Ruslan Arefiyev, the Moscow-based bank's chief of operations in Crimea, told Interfax on Friday that in two months the bank had grown its client base to 100,000 residents, that it was servicing 20,000 legal entities, and that "every day 150 to 200 new corporate clients come to us."
From having no presence in Crimea before Russia annexed the territory from Ukraine in March, Russian National Commercial Bank has 246 branch offices on the peninsula, Arefiyev said — the biggest network of any bank in the region — and plans to add another 25 by the end of June.
The bank has profited from an exodus of Ukrainian banks from Crimea in the aftermath of Russia's land grab, and has gobbled up offices vacated by some of Ukraine's major players — Billionaire Igor Kolomoisky's PrivatBank, Oshadbank, Ukrainian subsidiaries of Russia's VTB, Austria's Raiffaisen and Hungary's OTP.

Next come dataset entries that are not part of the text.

First-principles data

* cubic Laves phase CeAl2: HSEsol volume 21.5 Å³/atom; vs measured: volume 21.74 Å³/atom (diffraction)
* LaIr2 in Fd-3m: PBE0 volume 18.8 Å³/atom; vs measured: volume 18.92 Å³/atom (diffraction)
* CePt in Cmcm: rev-vdW-DF2 volume 23.2 Å³/atom; vs measured: volume 23.78 Å³/atom (diffraction)
* (NH4)6Sb4(SO4)3F12 in P3: BLYP (remark: it relaxed far from the starting structure) volume 11.9 Å³/atom
* A15 Zr3Au: HSE06+D3 volume 19.7 Å³/atom; vs measured: volume 20.64 Å³/atom (diffraction)
* skutterudite LaOs4Sb12: MS2 volume 23.8 Å³/atom
* AgBiP2Se6 in R-3: OFR2 volume 25.6 Å³/atom; vs measured: volume 25.30 Å³/atom (293 K, diffraction)
* alpha-MgH2 in P42/mnm: LAK volume 10.1 Å³/atom; vs measured: volume 10.27 Å³/atom (diffraction)
* VMoO5 in P4/n: PBE0 volume 14.6 Å³/atom; vs measured: volume 13.30 Å³/atom (diffraction)
* KEuSiS4 in P21: BLYP volume 28.7 Å³/atom; vs measured: volume 24.64 Å³/atom (170 K, diffraction)
* GdIn3 in Pm-3m: HSE06+D3 volume 23.4 Å³/atom
* CsOH in Cmc21: optB88-vdW volume 18.4 Å³/atom
* pyrite-type NiS2: r2SCAN meta-GGA volume 15.4 Å³/atom; vs measured: volume 15.33 Å³/atom (diffraction)
* calcite-type FeBO3 in R-3c: r2SCAN+D3 (remark: D3 may have made this false) volume 9.1 Å³/atom; vs measured: volume 8.95 Å³/atom (diffraction)
* half-Heusler LuPtBi in F-43m: HSEsol volume 23.5 Å³/atom
* K2Si2O5 in Cc: r2SCAN meta-GGA volume 15.3 Å³/atom; vs measured: volume 15.15 Å³/atom (150 K, diffraction)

Computed values

When Ba$_6$P$_3$ICl$_2$ (space group #12) is calculated with r2SCAN+rVV10, the formation energy is -1.88 eV atom⁻¹.
We ran r²SCAN on SrMnIn$_4$ (space group #63) and found that its formation energy is -0.30 eV atom⁻¹.
When V$_2$IrAl (space group #216) is calculated with r²SCAN, the formation energy is -0.64 eV atom⁻¹.
When RuTa$_3$S$_6$ (space group #182) is calculated with r²SCAN, the formation energy is -1.14 eV atom⁻¹.
We ran r²SCAN on SrZn (space group Pm-3m) and found that its formation energy is -0.16 eV atom⁻¹.
We ran r²SCAN on LaY$_2$Mg$_3$RhIr$_2$ (space group #38) and found that its formation energy is -0.67 eV atom⁻¹.
When Sr$_2$CaTi$_3$O$_9$ (space group #1) is calculated with r²SCAN, the formation energy is -3.44 eV atom⁻¹.
When ScNiSn$_2$ (space group #63) is calculated with r²SCAN, the formation energy is -0.40 eV atom⁻¹.
When π-yttrium orthoborate is calculated with r²SCAN, the formation energy is -3.38 eV atom⁻¹.
We ran r2SCAN+rVV10 on Nd$_3$Au$_3$Bi$_4$ (space group #220) and found that its formation energy is -0.86 eV atom⁻¹.
We ran r²SCAN on Y2CoCuC (space group P4/mmm) and found that its formation energy is -0.32 eV atom⁻¹.
When MnFe2(PO4)3 (space group Pm) is calculated with r2SCAN+U, the formation energy is -2.24 eV atom⁻¹.
We ran r²SCAN on CmAuAl$_4$Ge$_2$ (space group #166) and found that its formation energy is -0.48 eV atom⁻¹.
When Mg2Pd8Sn (space group C2/m) is calculated with r²SCAN, the formation energy is -0.49 eV atom⁻¹.
When Sr$_2$MgPd$_3$Zn$_4$ (space group #115) is calculated with r²SCAN, the formation energy is -0.48 eV atom⁻¹.
When AcON (space group #12) is calculated with r²SCAN, the formation energy is -2.35 eV atom⁻¹.
When ErU2O2S3 (space group I4/mmm) is calculated with r²SCAN, the formation energy is -2.78 eV atom⁻¹.
We ran r²SCAN on Nb6PtGa (space group I4/mmm) and found that its formation energy is -0.27 eV atom⁻¹.
We ran r²SCAN on NaPuF$_4$ (space group #123) and found that its formation energy is -3.77 eV atom⁻¹.
We ran r²SCAN on Ca$_2$Cu$_4$As$_3$P (space group #115) and found that its formation energy is -0.57 eV atom⁻¹.
When Fe$_3$NiSb$_{12}$ (space group #148) is calculated with r²SCAN, the formation energy is -0.01 eV atom⁻¹.
We ran r2SCAN+rVV10 on Y6Pt2Te3S (space group C2/m) and found that its formation energy is -1.61 eV atom⁻¹.
We ran r2SCAN+U+rVV10 on MnTiF$_6$·6H$_2$O (space group #148) and found that its formation energy is -1.80 eV atom⁻¹.
When Ti$_3$Pt$_4$Si$_4$ (space group #71) is calculated with r²SCAN, the formation energy is -0.90 eV atom⁻¹.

Ba-substituted polar orthorhombic Hf0.5Zr0.5O2 with Ba on 3.12% of cation sites and 1.56% of the O sites vacant to compensate it, Zr16Hf15BaO63 SQS (one configuration), (001) film, in-plane strain +3% biaxial, single domain, long axis labelled 1, polarization axis labelled 3 with its sense taken from the fluorite parent by LDA (remark: not checked against measurements) -> piezoelectric constant d33,f of a clamped film (along its normal) -7.88 pm/V
wurtzite Zn0.67Mg0.33O:Ce with 4.17% cation-site substitution and 4.17% of cation sites vacant for charge compensation, fully relaxed, single Zn28Mg16Ce2O48 SQS by r2SCAN+rVV10 (remark: this method missed its lab check) -> optical permittivity perpendicular to c 3.72, optical permittivity along c 3.82
Mg-substituted polar orthorhombic Hf0.5Zr0.5O2 with Mg on 3.12% of cation sites and 1.56% of the O sites vacant to compensate it, Zr16Hf15MgO63 SQS (one configuration), (001) film strained biaxially by -3%, collective polarization reversal, o-t-o path by LDA (remark: not checked against measurements) -> switching barrier 42.6 meV per formula unit, energy of the reversed state relative to the start, with the dopants left in place 13.6 meV per formula unit, spontaneous polarization (half the charge switched along c) 59.4 μC/cm²
a-InZnO (In:Zn = 1:1), In atom (bonded to 5 O; to 6 O without the defect; 2.29 Å from the defect) at an O vacancy (charge +2; the missing O was bonded to 4 In; nearest metals In at 2.3 Å, In at 2.3 Å, In at 2.3 Å, In at 2.5 Å and In at 3.3 Å) by r²SCAN (remark: not checked against measurements; a learned potential made the glass; the structure isn't a minimum in HSE06; includes a lasting rearrangement of the glass; without the cell's charged background, about 0.2 eV higher per unit of positive charge; with the core hole its sign may differ) -> initial-state In 1s binding-energy shift (relative to its element's mean in the defect-free film) -0.07 eV, initial-state In 1s binding-energy shift (relative to the same atom without the defect) 0.25 eV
Simulation summary

formula & space group & system & functional & remark & result \\
\hline
C$_8$H$_6$F$_4$ & #2 & - & r2SCAN+D4 & - & formation enthalpy -0.56 eV per atom \\
Hf$_2$S$_8$TaV & #156 & same cell size and shape as Hf$_2$TaZrS$_8$ & rVV10 & doubtful & N(E) within ~0.4 eV of E$_F$ 0.417 states/eV per atom \\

DFT results

According to r²SCAN+rVV10, monoclinic (P21/c) Hf0.5Zr0.5O2 with In on 12.5% of the cation sites and compensating vacancies on 3.12% of the O sites (stress-free, one quasi-random Hf14Zr14In4O62 cell) has a direction-averaged clamped-strain static permittivity of 17.7, a smallest principal static relative permittivity, strain-clamped of 15.1, an intermediate principal clamped static permittivity ε^S of 18.0 and a largest principal static dielectric constant at fixed strain of 19.9. At the r²SCAN ΔSCF level, a vacancy of Ti in tetragonal SrTiO3 (I4/mcm) (charge -4, atom: Sr with 12 O at 2.57 to 2.98 Å, 3.2 Å from the defect) (remark: such values missed their lab check, which had only other elements) shows a Sr 3d BE shift vs. pristine crystal of 0.06 eV, a Sr 3d initial-state CLS vs. defect-free bulk of 0.07 eV and a final-state contribution to the Sr 3d core-level shift relative to the perfect crystal of -0.01 eV. At the ωB97M-V//ωB97X-D3(BJ) level, the dissociation of gaseous W(CO)₅(NH₃) into W(CO)₄(NH₃) and CO (remark: not checked against measurements) shows a bond dissociation energy D_0 of 1.70 eV. At the DFT-r2SCAN level, the O-vacancy pair (O(P)–V(In)) in zincblende indium monophosphide (charge -2, atom: P with 3 In at 2.52 to 2.53 Å, 2.2 Å from the defect) shows a ground-state q_Bader(P) of -0.68 e and a change in P Bader charge relative to the perfect crystal of 0.14 e. At the harmonic transition-state theory on optB88-vdW//rev-vdW-DF2 level, bond scission in adsorbed CH₂N yielding CH₂* + N* on the Si/Ti-terminated (131) plane of the C54 polymorph of TiSi₂ (Miller indices for a < b < c) (remark: the same calculation in rev-vdW-DF2 missed its lab check on barriers) shows a log10 of the forward rate constant in s⁻¹ at 200 °C of -1.2, a log10 of the forward rate constant in s⁻¹ at 300 °C of 1.3, a log10 of the forward rate constant in s⁻¹ at 400 °C of 3.0 and a log10 of the site-normalized backward rate constant in s⁻¹ at unit coverages, 300 °C of -4.5. At the r²SCAN on HSE06 geometries level, Ga on the As site in cubic gallium monoarsenide (charge -1, spin 1/2, about C3v symmetry, nucleus: Ga with 3 As at 2.45 to 2.46 Å and 1 Ga at 2.55 Å, 2.55 Å from the atom with the most spin) (remark: the isotropic part lacks core polarization; in a test radical the isotropic part was over 25% off the all-electron value) shows an isotropic hyperfine parameter a(⁶⁹Ga) of 453 MHz and an axial hyperfine coupling constant b of ⁶⁹Ga (with A∥ = a + 2b) of 66.2 MHz. At the r²SCAN on r²SCAN+rVV10 geometries level, an In atom (in C2H6In; bonded to 2 C, and to 2 O of the surface) of the adsorbed product of the step O-H* + InMe3 → O-InMe2* + CH4 on hydroxylated α-Al₂O₃ (0001) facet with bridge-bonded OH at a surface concentration of 15.3/nm² (adsorption density 0.73 nm⁻²) (remark: the product may have lower forms) shows a Bader atomic charge q(In) in the electronic ground state of 1.48 e, a final-state Bader charge of In, including the core-hole charge of 1.87 e and an increase in the adsorbate's Bader electron population with the core hole (an overestimate of the charge transfer) of 0.23. At the rev-vdW-DF2 on r²SCAN+rVV10 geometries level, one HCl molecule in Si₂₂C₂₂O₃₃H₆₆ supercell representing low-k OSG (SiCOH) with one terminal methyl per Si (remark: not checked against measurements; the glass is a bond-switching model) shows a median over 5 cells of the minimum solution energy (relative to the free gas, negative if bound) of -0.39 eV.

Calculated properties

With r²SCAN, we obtain for Ca2Rh4Ga3Sn (space group P-4m2) a width of hyperbolic range of 0.00 eV and a mean interband ε2 from 800 to 2500 nm of 41. Calculations on RaCaOsO₆ (space group P312) with r²SCAN yield a calculated least direct gap with spin-orbit coupling of 1.40 eV. With HSE06, we obtain for AlNb4Te4Se4 (space group F-43m) a calculated band gap of 0.90 eV. With r²SCAN, we obtain for LaPd2Sb (space group R-3m) an absorption of a small sphere in water (400 to 700 nm) of 20 μm²/μm³ and an absorption of a small sphere in water (700 to 1350 nm) of 6.8 μm²/μm³. Calculations on Ca₄Pd (space group I4₁/amd) with r²SCAN yield a mean interband ε2 from 800 to 2500 nm of 33. Calculations on MnV₂TeO₇ (space group P1̄) with r2SCAN + spin-orbit coupling yield an orbital moments (spins along [1 −0.60 0.11], Mn) of -0.003 μB, an orbital moments (spins along [1 −0.60 0.11], Te) of -0.002 μB, an orbital moments (spins along [−0.13 −0.39 1], Mn) of -0.002 μB and an orbital moments (spins along [−0.13 −0.39 1], Te) of -0.003 μB. Calculations on Fr₂Cu₂TiTe₄ (space group C222) with HSE06 yield a calculated least direct gap of 2.04 eV, a calculated band gap with spin-orbit coupling of 1.59 eV and a calculated least direct gap with spin-orbit coupling of 2.01 eV. With r2SCAN+U, we obtain for K₂UI₂Cl₄ (space group C2/m) an other spins edge below the valence band top of 0.51 eV and an other spins edge above the conduction band bottom of 0.98 eV. With r²SCAN, we obtain for ZrIrPdAl (space group F-43m) a mean Bader charge (Zr) of 1.77 e, a mean Bader charge (Ir) of -2.32 e, a mean Bader charge (Pd) of -1.07 e and a mean Bader charge (Al) of 1.62 e. Calculations on Rh2Pd13 (space group P-1) with r²SCAN yield a states at the Fermi level per eV per atom of its element (Rh 4d) of 1.10 and a states at the Fermi level per eV per atom of its element (Pd 4d) of 0.87. With r²SCAN, we obtain for RaGaAtO₆ (space group P312) a volume of 16.3 Å³ per atom. With r²SCAN, we obtain for Y₂Ga₃ (space group Fdd2) a mean Bader basin volume (Y) of 17.1 Å³ and a mean Bader basin volume (Ga) of 24.2 Å³.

Simulation summary

With PBE, we obtain for Sb substituting for Te in Cd2Zn2S3Te (P3m1) (1 in 4) (remark: doubtful: the moment doesn't fit the electron count, so bands are partly filled on this k-mesh) a calculated electronic gap between occupied and empty levels of 0.000 eV.
With PW91, we obtain for a Hf atom occupying an In lattice site ($\mathrm{Hf_{In}}$) (site 1 of 2) in monoclinic GaInP$_2$ (Cm) (16.7% Hf) a calculated electronic gap between occupied and empty levels of 0.000 eV.
With PBE, we obtain for a Ga atom occupying a Zn lattice site ($\mathrm{Ga_{Zn}}$) in tetragonal Zn$_4$RbAs$_3$ (P4/mmm) (6.25% Ga) a calculated electronic gap between occupied and empty levels of 0.000 eV.
Calculations on a neutral S interstitial in MoSeS (P-3m1) (under +3.6% of biaxial strain in the (0001) plane (on the ordered crystal's own axes), 24-atom cell) with LDA (remark: doubtful: the cells may differ in a second way, such as a distortion that only some of them made, so their differences needn't come from the stated change) yield a calculated electronic gap between occupied and empty levels of 0.000 eV.
With r2SCAN+rVV10, we obtain for an In atom occupying a Sn lattice site ($\mathrm{In_{Sn}}$) in triclinic SnPb$_2$Se$_3$ (P-1) (1 in 4) a calculated electronic gap between occupied and empty levels of 0.000 eV.
Calculations on a Bi atom occupying a S lattice site ($\mathrm{Bi_{S}}$) (site 4 of 5) in trigonal Hf$_3$S$_5$Se (P3m1) (5% Bi) with PBE+D3(BJ) yield a calculated electronic gap between occupied and empty levels of 0.000 eV.
With PBE, we obtain for a Te atom occupying an As lattice site ($\mathrm{Te_{As}}$) (site 1 of 2) in trigonal Al$_3$AsSb$_2$ (P3m1) (25% Te) a calculated electronic gap between occupied and empty levels of 0.000 eV.
With r2SCAN, we obtain for marcasite-type RuSb2 (Pnnm) (under +0.8% of biaxial strain in the (001) plane) a calculated electronic gap between occupied and empty levels of 0.193 eV.
Calculations on a neutral native Ge interstitial ($\mathrm{Ge_{i}}$) in rhombohedral TiMg$_2$GeO$_6$ (R3) (40-atom cell) with HSE03 yield a calculated electronic gap between occupied and empty levels of 2.583 eV.
Calculations on N substituting for O in CaCl2-type GeO2 (Pnnm) (under -1% of biaxial strain in the (100) plane, 1 in 16) with HSEsol yield a calculated electronic gap between occupied and empty levels of 2.818 eV, a net spin magnetisation per cell of 1 Bohr magnetons and a largest local magnetic moment (spin contribution) of 0.626 Bohr magnetons.
Calculations on a Bi atom occupying a Mo lattice site ($\mathrm{Bi_{Mo}}$) (next to 1 S and 5 Te) in monoclinic MoSTe (Cm) (12.5% Bi) with LDA yield a calculated electronic gap between occupied and empty levels of 0.000 eV.
With PBEsol, we obtain for rhombohedral GaInN$_2$ (R3m) a calculated electronic gap between occupied and empty levels of 0.182 eV.
Calculations on a Ga atom occupying a Sn lattice site ($\mathrm{Ga_{Sn}}$) (site 3 of 4) in monoclinic SnSi$_2$ (Cm) (1 in 12) with PBE yield a calculated electronic gap between occupied and empty levels of 0.000 eV.
With HSE06, we obtain for a Sb atom occupying a Pb lattice site ($\mathrm{Sb_{Pb}}$) in rock-salt lead(II) telluride (Fm-3m) (25% Sb) a calculated electronic gap between occupied and empty levels of 0.000 eV.
With B3LYP, we obtain for a Pb atom occupying an In lattice site ($\mathrm{Pb_{In}}$) in tetragonal AlInN$_2$ (I-42d) (1 in 8) a calculated electronic gap between occupied and empty levels of 0.000 eV.
Calculations on a neutral Si vacancy ($\mathrm{V_{Si}}$) (site 2 of 3) in tetragonal GeSi$_9$ (I-4) (40-atom cell) with r2SCAN yield a calculated electronic gap between occupied and empty levels of 0.000 eV.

Arefiyev said the bank aimed to eventually have 30,000 corporate clients. "Before the events of March there were about 30,000 to 35,000 active corporate entities in Crimea — we plan to service roughly this number," he said.
Crimea's population numbers 2.35 million. If the bank reaches its million client target, it will be servicing over half of the region's economically active population.
Before the Crimean government took over full ownership in April, Russian National Commercial Bank belonged to Bank of Moscow, part of the country's second-largest banking group, state-owned VTB. On Jan. 1, it was Russia's 609th largest bank, with assets of 1.95 billion rubles ($56 million), according to ratings agency RIA Ratings.